Scrutinizing X memory, part 2: what’s taking all that memory?

So here goes some statistics of the Xorg process running. All the informations were fetch from /proc/`pidof Xorg`/{smaps, status}. I used also a script found on the Web to parse and organize these informations; Mikhail Gusarov has extended this script to show a very useful output.

Xorg per se

Running just one standalone `Xorg -retro`. In my system it represents:
VmRSS: 5440 kB
VmSize: 13620 kB

from those 5440 kB of RSS:
3404 kB (63 %) come from code
1628 kB (30 %) come from malloc/mmap in anonymous memory (heap)
228 kB (4 %) come from other data mapped in memory
180 kB (3 %) come from rodata

from those same 5440 kB of RSS:
1628 kB (30 %) come from malloc/mmap in anonymous memory (heap) somewhere*
1200 kB (22 %) come from Xorg
628 kB (12 %) come from libc
316 kB (6 %) come from libcrypto
164 kB (3 %) come from libint10
136 kB (2.5%) come from libXfont
128 kB come from libxaa
120 kB come from libpixman
116 kB come from nv_drv
112 kB come from ld
102 kB come from libglx
100 kB come from swrast_dri
88 kB come from libfb
60 kB come from libpthread
48 kB come from evdev
xxx kB come from other libraries**

* just looking into /proc/, there’s no way to determine if the allocations came either from the binary itself or some DSO. I’ll definitely analyse carefully this in a near future using another approach.

** it’s missing from these numbers the input hotplug layer, which mostly systems are using today. In another data collected, I’ve seen dbus + hal taking 268 kB against amazingly 64 kB from libudev.

These measurements are not perfect; they are a snapshot of the memory when the server just started. The same footprint brought to memory at Xorg’s initialization time will differs a lot from the regular usage of the rest of Xorg’s life, which would deals with clients and users interacting. For instance, libint10 is mapping 164 kB and it’s likely that will never be swapped back to the memory again. Likewise, the heap portion will increase when clients starts to allocate pixmaps on the server.

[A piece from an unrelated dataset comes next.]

1.44, "dft_eV": 1.42, "difference_as_percent_of_the_gap": -1.6}}, "formation_energy_from_the_elements_in_mid_gap": {"VASP_eV": 4.5, "dft_eV": 4.47, "difference_as_percent": -0.7}, "search_by_charge": {"0": "It found no state more than 0.05 eV lower.", "−1": "It found no state more than 0.05 eV lower.", "−2": "It found no state more than 0.05 eV lower.", "−3": "It found no state more than 0.05 eV lower."}}, "g0w0": {"method": "Our DFT code ran G₀W₀ from r²SCAN, without spin–orbit coupling, on the host's own cell, with a k-mesh of 5×5×2, and on the defect's closed shells, with the supercell's 54 sites and one k-point. A closed shell's quasiparticle gives the level with the atoms held, and our own code corrects that for the cell's size, taking its charge as a point. VASP's energy of the relaxation that follows is added where an electron leaves, and subtracted where one arrives. A level that takes several electrons at once is the mean of its steps. These levels weren't converged in the cell's size or checked against measurements, and a d or f level can depend strongly on the functional from which G₀W₀ starts.", "host's_gap_eV": 1.41, "levels": {"(−2/−3)": {"r²SCAN+rVV10's_level_as_percent_of_HSE06's_gap": 97, "doubt": "Our DFT code warned of this quasiparticle, or it mixes several of r²SCAN's orbitals.", "G₀W₀'s_level_above_its_valence_band_eV": 1.57, "as_percent_of_its_gap": 111, "steps": [{"from_charge": -3, "to_charge": -2, "G₀W₀'s_level_with_the_atoms_held_eV": 1.56, "r²SCAN+rVV10's_relaxation_energy_eV": 0.03, "change_in_a_larger_supercell_eV": -0.01}]}}}}, "HSE06": {"method": {"name": "HSE06 supercell at one k-point, with the atoms relaxed from where r²SCAN+rVV10 left them after a search in PBEsol, and corrected for its size, with r²SCAN+rVV10's changes of energy in a larger supercell of 114 atoms", "program": "Our DFT code, after the semilocal runs in VASP 6.6.1, with our own scripts for the search, the relaxations and the size correction", "known_error": "As it's run here, 22 levels of single acceptors were 0.12 eV from measured ones on average, or 29% of their mean depth. It gave no value for 2 more, which may be the harder ones. The tests of the method as it's run here weren't blind: the calculation, and our rules for which values count, were refined after results on those cases had been seen, though nothing was fitted to them."}, "values": {"host_band_gap_eV": 1.45, "stable_charges": [0, -1, -2], "transition_levels": [{"charges": "0/-1", "above_valence_band_eV": 0.43, "below_conduction_band_eV": 1.02}, {"charges": "-1/-2", "above_valence_band_eV": 0.92, "below_conduction_band_eV": 0.53}], "capture_of_a_carrier": {"charge_before": 0, "captures": "electron", "zero_phonon_line_eV": 1.02, "relaxation_energy_eV": 0.02, "mean_phonon_energy_meV": null, "huang_rhys_factor": null, "classical_barrier_to_nonradiative_capture_eV": null, "emission_peak_if_radiative_eV": 0.99, "emission_width_at_300_K_eV": 0.08}}}, "DD-RSH-CAM": {"method": {"name": "DD-RSH-CAM supercell at one k-point, with the atoms relaxed from where r²SCAN+rVV10 left them after a search in PBEsol, and corrected for its size, with r²SCAN+rVV10's changes of energy in a larger supercell of 114 atoms", "program": "Our DFT code, after the semilocal runs in VASP 6.6.1, with our own scripts for the search, the relaxations and the size correction", "known_error": "As it's run here, 20 levels of single acceptors were 0.53 eV from measured ones on average, or 122% of their mean depth, and mostly too deep. We count that as a miss. It gave no value for 4 more,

Even though, we can see some nice facts. From the first chart, we see that almost 2/3 in RSS is used by instructions. Is it a normal behaviour of a graphics server? I don’t know. In the other chart, we see a huge footprint of libcrypto. In such library, when not counting shared mappings (e.g. used by openssl), it’s using 88 kB of RSS for private mappings only – sigh. We probably can replace it by other SHA1 implementation (in fact, we have already others inside the server) or use our built-in. We have also libpthread, used in GLX, which is being built even on systems that are not using it (e.g. Maemo on N900). libXfont shows up as a surprise to me either, taking a considerable amount of memory. We’re probably able to tweak it a bit though.

the code being started

Another way to analyse Xorg, is getting informations per code and modules being started. So I first set a breakpoint in InitOutput() function. Until InitOutput() be called:
VmRSS: 1728 kB
VmSize: 8788 kB

from 1728 kB in RSS:
1336 kB (77.3 %) come from code
132 kB (7.6 %) come from malloc/mmap in anonymous memory (heap)
144 kB (8.3 %) come from other data mapped in memory
116 kB (6.7 %) come from rodata

from 1728 kB in RSS:
436 kB (25.2 %) come from libc
328 kB (19 %) come from Xorg
316 kB (18.3 %) come from libcrypto

A breakpoint in InitOutput() means the very first steps of Xorg initialization: command line processing, OS layer being started and other basic routines. At this point, naturally it wasn’t executed much code inside Xorg yet, neither any drivers were loaded. Therefore, almost half memory usage of the process (44 %) came from basic libraries start up such as libc, libcrypto, etc.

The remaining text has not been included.